A convicted murderer isn’t human. Or, more accurately, is less than human. The individual has lowered in value. Therefore the supposedly inhumane penalty of death is at least more justified, albeit perhaps not entirely.
And this is where the problem lies. Most people would probably be in agreement with me up to this point. But the remaining obstacle of “Is this less-human individual so devalued that he/she is deserving of death?” This is why the financial numbers are a fair factor to consider. Because we’re talking about value. Is this person’s value less than $40,000 a year? Or should taxpayers fork over forty grand for decades so this “less-human” individual can live in a cage?
If you’re a hardcore, touchy feel-y person then you probably would say yes. Yes, we should keep him alive because even though he’s less valued he’s still worth more than our tax dollars. And I empathize with that. But this same touchy feel-y crowd also must consider the quality of life the individual is going to have. Is it really humane to force someone to spend his life in a cage? Like an animal? Wouldn’t it be more merciful to put the person of his misery?
So if you’re apathetic and think about this convicted person’s life in terms of dollars and cents, the death penalty would make the most sense. If you’re empathetic and value even a murderer’s life more than any monetary amount, the death penalty also makes sense because of advocating for mercy.
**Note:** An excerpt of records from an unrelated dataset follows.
DFT results

Pb<sub>31</sub>WSe<sub>32</sub> in Fmm2, no. 42 by HSE06 -> calculated band gap 0.00 eV
Ba<sub>2</sub>PtZn in P6<sub>3</sub>/mmc, no. 194 by vdW-DF-cx -> mass density 6.31 g/cc, formation energy ΔE<sub>cp</sub> relative to the most competing phases -21 meV/atom, electronic DOS g(E<sub>F</sub>) 0.61 per eV per atom
AgZn2InTe4 in I-42m, Sn on Zn's site by r²SCAN, against HSE06's band edges -> donor energy level below the bottom of the conduction band 0.75 eV, depth of the defect's deepest level from the nearer band edge 0.71 eV
BaSm<sub>5</sub>Al<sub>3</sub>Si<sub>9</sub>ON<sub>20</sub> in P1, no. 1 by HSE06 (remark: 4f levels left out) -> calculated band gap 4.02 eV
Nb<sub>4</sub>Au in R-3m, no. 166 by r²SCAN (remark: the magnetic order is undecided) -> net spin moment 0.08 Bohr magnetons per atom
Tb3NbO7 in C2221 by r²SCAN -> mass density 7.65 g/cc, formation energy ΔE<sub>cp</sub> relative to the most competing phases 3 meV/atom
NaBi<sub>3</sub>O<sub>4</sub>I<sub>2</sub> (104) surface in Amm2, no. 38 by r²SCAN -> E<sub>surf</sub> 0.44 J/m²
V<sub>2</sub>FeB<sub>2</sub> in P4/mbm, no. 127 by r²SCAN -> mean atomic volume 9.4 A^3/atom
Co<sub>15</sub>Sn(CO<sub>3</sub>)<sub>16</sub> in R-3, no. 148, gap: HSE06, wavelength: 589, thickness: 500 by an independent-particle absorption spectrum (r²SCAN+U, shifted to HSE06's gap) -> calculated absorption onset relative to the band gap 0.13 eV, n(589 nm) 1.87, Δn(589 nm) 0.238
MgCdTe<sub>2</sub> in R3m, no. 160 by the study of doping limits (r²SCAN, against HSE06's band edges) -> E<sub>CBM</sub> − E<sub>pin</sub> for n-type doping -0.16 eV, p-type pinning energy relative to the VBM 0.03 eV
Zn<sub>3</sub>Se<sub>2</sub>S in Cc, no. 9 by r²SCAN -> shear modulus G 32 GPa, E 83 GPa
Sc2TiO5 in Cmcm by r²SCAN -> shear modulus G 70 GPa, E 185 GPa
BaMn<sub>2</sub>Ru<sub>4</sub>O<sub>11</sub> in C2/c, no. 15, V<sub>O</sub> (q = 0), in the oxygen-rich limit by r²SCAN -> defect formation energy 3.23 eV
Fe<sub>2</sub>CoPdPt<sub>4</sub> in P4mm, no. 99 by r²SCAN -> mean atomic volume 14.1 A^3/atom
Er<sub>4</sub>SiSe<sub>3</sub> in I4/mmm, no. 139 by r²SCAN+rVV10 -> bulk modulus K 87 GPa
Fe<sub>3</sub>Ge<sub>2</sub> (01-12) surface in R-3m, no. 166 by r²SCAN -> E<sub>surf</sub> 1.45 J/m²
perovskite NdCu3Mn4O12 in Im-3, no. 204 by r²SCAN (remark: 4f moments left out; the magnetic order is undecided) -> maximum local magnetic moment 2.72 μ_B, saturation magnetisation μ_0M_s 0.61 T, modulus of the electron spin polarization P(E<sub>F</sub>) 100 %
LiAuS in Fddd, no. 70 by DD-r²SCANH with spin-orbit coupling -> excess of the smallest direct bandgap over the fundamental bandgap at the DD-r2SCANH level 0.00 eV
RbZr<sub>4</sub>S<sub>8</sub> in R-3m, no. 166 by r²SCAN -> mean atomic volume 29.6 A^3/atom
Pb3O4 in Pbam by a calculation of effective masses (r²SCAN on HSE06's structure, without spin-orbit coupling) -> energy separation to the next band at the valence band maximum 0.86 eV
PbNi<sub>2</sub>F<sub>6</sub> in P-31m, no. 162 by r²SCAN+U -> mass density 5.72 g/cc, formation energy ΔE<sub>cp</sub> relative to the most competing phases 16 meV/atom
GaNbO3 in R-3 by HSE06 -> calculated direct band gap 2.14 eV
BaCO<sub>3</sub> (11-20) surface in R3m, no. 160 by r²SCAN -> valence band maximum below the vacuum level 5.42 eV
Pt<sub>5</sub>PbSi in P4/mmm, no. 123 by r²SCAN -> net spin moment 0.00 Bohr magnetons per atom
CaRuO<sub>3</sub> (010) surface in Pnma, no. 62 by r²SCAN (remark: on the CaO side of (010), nearest to Ca and O) -> ΔE‡_diss(H<sub>2</sub>*, r²SCAN) 0.14 eV, r²SCAN barrier height E<sub>b</sub> for dissociative chemisorption of gaseous H<sub>2</sub> 0.021 eV, E<sub>TS</sub> for H<sub>2</sub> dissociation in r2SCAN 0.02 eV
LaZrPd6 in P4/mmm by r²SCAN -> average energy of a set of vacancies 1.19 eV
GeSb<sub>2</sub>Se<sub>4</sub> in R-3m, no. 166 by G0W0@r²SCAN (with r²SCAN's spin-orbit coupling added) -> calculated minimum direct band gap (G0W0+SOC) 0.42 eV, lowest direct bandgap relative to the fundamental bandgap (one-shot GW with spin-orbit interaction) 0.00 eV
B19 WIr by r²SCAN -> mass density 20.99 g/cc, formation energy ΔE<sub>cp</sub> relative to the most competing phases -26 meV/atom, cohesive energy per atom 7.85 eV per atom, electronic DOS g(E<sub>F</sub>) 0.59 per eV per atom
Zr6FeAl2 in P-62m by r²SCAN+rVV10 -> shear modulus G 53 GPa, E 136 GPa
CrIr<sub>3</sub> in P6<sub>3</sub>/mmc, no. 194 by r²SCAN -> bulk modulus K 312 GPa
LiLa3Ge3 in C2/m by r²SCAN -> formation energy per atom -0.85 eV per atom
In<sub>2</sub>SeS<sub>2</sub> in I4<sub>1</sub>md, no. 109, V<sub>S</sub> (q = 0) by r²SCAN -> vacancy-induced change in total magnetic moment 0.00 μ_B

No matter what column you fall under I think that we all deep down agree that capital punishment is appropriate for extreme violent crimes (murder, rape, etc) BUT only if it’s absolutely indisputably proven that the alleged perpetrator is truly and utterly guilty.
Unfortunately that is rarely the case since new facts can come to light down the road, the only exception being if the accused pleads guilty. Granted, the person could hypothetically be suicidal and purposefully lying in order to die, but at least society would be removed from any shackles of guilt if that were the case. If a murderer blatantly says, “Yes, I killed So-and-So”, then the death penalty is fully justified in my eyes. In any other circumstance it remains a toss-up.